On 3/23/15 4:44 AM, Lisandro Dalcin wrote:
I have an alternative implementation of adaptivity in PetIGA in custom
Generalized-Alpha implementation. The adaptivity is not based on
embed-RK like for TSCN, but in storing a solution vector from the
previous step then estimate the LTE with backward differences. BTW,
this idea can be generalized to any second-order method at the cost of
tracking an extra solution vector and a bunch of Vec operations.

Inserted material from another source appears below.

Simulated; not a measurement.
{"formula": "Ti2CrNiRh2Al2", "space_group": "P-4m2", "property": "optical response and colour of a metal", "method": {"name": "r²SCAN", "program": "dft", "known_error": "In our tests on 21 metals, its reflectance near 633 nm missed the measured one by 4 percentage points in the median, but by 19 to 28 in copper, TiN and AuAl₂, and in an earlier test by 38 in VN."}, "notes": ["The spectrum is that of independent particles, without local fields or spin–orbit coupling. The free electrons' damping isn't calculated, but taken as 0.1 eV. The transitions between bands are smeared by 0.1 eV, and their lifetimes, which would smooth peaks and dips, are left out.", "A reflectance is a flat surface's at normal incidence, and the colour is that of its mirror reflection in daylight. They and ε are means over polarisations. The film is free-standing and has that mean ε, and the sunlight is AM1.5G. The sphere is far smaller than the wavelength, and a value for a range is a mean over photon energy. The dip is the lowest clear local minimum from 390 to 750 nm, and its place is only rough.", "These are the figures of the magnetic order that is given, and can change much with that order. The plasma energy and colour can be far off if the moments are false.", "The lowest plasmon is taken as the first energy at which ε₁ rises through zero with an ε₂ under 2, or under 5 if that zero is sharp. The strongest peak of energy loss can lie far higher. Over 8 eV ε₁ often grazes zero, so the plasmon can be many eV wide, and another zero could have counted. Its energy hasn't been tested against measurement.", "The remaining notes are on the crystal's structure and ground state.", "r²SCAN puts the magnetic metals Cr, Fe and Co too low in energy beside many of their compounds, so one that has been made can seem unstable, most of all where that element is among its competing phases.", "r²SCAN can give a metal moments that are too large, or that the real one lacks, and can choose the wrong order."], "values": {"unscreened_plasma_energy_of_free_electrons_eV": 2.73, "least_unscreened_plasma_energy_over_polarisations_eV": 2.67, "polarisation_of_plasmon_and_onset": "none, as they are those of the mean ε", "lowest_plasmon_eV": 17.13, "interband_onset_eV": null, "reflectance_percent": {"450 nm": 47, "550 nm": 50, "633 nm": 53, "650 nm": 53}, "permittivity_at_633_nm": {"ε1": 7.7, "ε2": 24}, "dip_in_reflectance": {"wavelength_nm": 460, "reflectance_percent": 47}, "interband_ε2": {"0.5 eV": 34, "0.75 eV": 34, "1 eV": 24, "1.25 eV": 22, "1.5 eV": 21, "2 eV": 23, "3 eV": 19, "5 eV": 10}, "colour_CIELAB": {"L*": 76, "a*": 2, "b*": 3, "C*": 3}, "sunlight_absorbed_by_an_opaque_piece_percent": 48, "daylight_through_a_10_nm_film_percent": 22, "width_of_hyperbolic_range_eV": 0.0, "absorption_of_a_small_sphere_in_water_um2_per_um3": {"400 to 700 nm": 11, "700 to 1350 nm": 4.2}, "mean_interband_ε2_from_800_to_2500_nm": 27}, "structure": {"cell": {"a": 4.252, "c": 6.041}, "sites": [["Ti", "2g", 0, 0.5, 0.251], ["Cr", "1a", 0, 0, 0], ["Ni", "1c", 0.5, 0.5, 0.5], ["Rh", "1b", 0.5, 0.5, 0], ["Rh", "1d", 0, 0, 0.5], ["Al", "2g", 0, 0.5, 0.7425]], "relaxed_in": "r²SCAN", "starting_structure": "a calculated one from the Open Quantum Materials Database"}, "ground_state": {"method": "r²SCAN", "program": "dft", "energy_above_hull_meV_per_atom": 26, "magnetic_order": "ferrimagnetic"}, "notes_on_the_results": {"notes": ["The free electrons' plasma energy is 2.73 eV (2.7 across c and 2.8 along c). The mean ε₁ first rises through zero at 0.43 eV, but with an ε₂ of 42 that is too damped to count as a plasmon. The lowest zero that is sharp, or has little loss, is the plasmon at 17.13 eV.", "Up to 8 eV, the mean ε₂ of the transitions between bands has a local peak of 25 at 1.8 eV. It is already over 1 at 0.3 eV, the lowest energy that is looked at, so no onset is given. A clear window, in which it stays under 1 just above the plasmon, is looked for only where the plasmon lies under 5 eV.", "The absorption of a small sphere of it in water has no strong, clear peak between 0.5 and 5 eV, but rises to 53 μm² per μm³ by 5 eV. The sphere's plasmon needs ε₁ near −3.5 and a small ε₂.", "From 0.40 eV to 0.45 eV, ε₁ is negative for one polarisation and positive for another. But to count as hyperbolic it has to be larger in size than ε₂ in both, and no such range is 0.05 eV wide. Within that stretch it comes nearest at 0.42 eV, where ε is −5.8 + 42i across c and 5.1 + 46i along c."]}, "run_times": {"this_property": ["r²SCAN single point with independent-particle optics (8 atoms, 768 k-points, 384-point k-mesh for the optics, 115 bands, k·p interpolation between the k-points, spin-polarised): 3.0 min on 4 vCPUs (AMD EPYC)."]}}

Emil, if you want to try my code to give it a try, it is very easy to
integrate, you just need to copy a file to your sources
(https://bitbucket.org/dalcinl/petiga/src/tip/src/tsalpha1.c) and add
a TSRegister() call after PetscInitialize(). Then you pass in the
command line -ts_type alpha1 -ts_alpha_adapt. You can also pass
-ts_alpha_radius 0.5 to add some high-frequency dissipation (the
default is 1.0, then the method is roughly equivalent to the midpoint
rule).
PS: I would like to put all this in PETSc, but before that, I need
help from you guys to make sure this method really makes sense. The
fact that this has worked very well for me in some problems is not
enough.
Lisandro, that's a neat idea. If you are basically moving in the
multistep realm for error estimation with one-step methods, I think
there are two considerations:
1. The equations need to be continuous (no restarting, no events) or
they would have to reset the error estimator somehow.
2. Backward differences are sensitive to time stepping changes; unlike
one-step methods that can accommodate any step changes, B-D has strict
limits for stability. While this does not play a crucial role (it is
just the estimator); if the time step varies wildly (can be easily
constrained), it may create some problems with the estimator.
Emil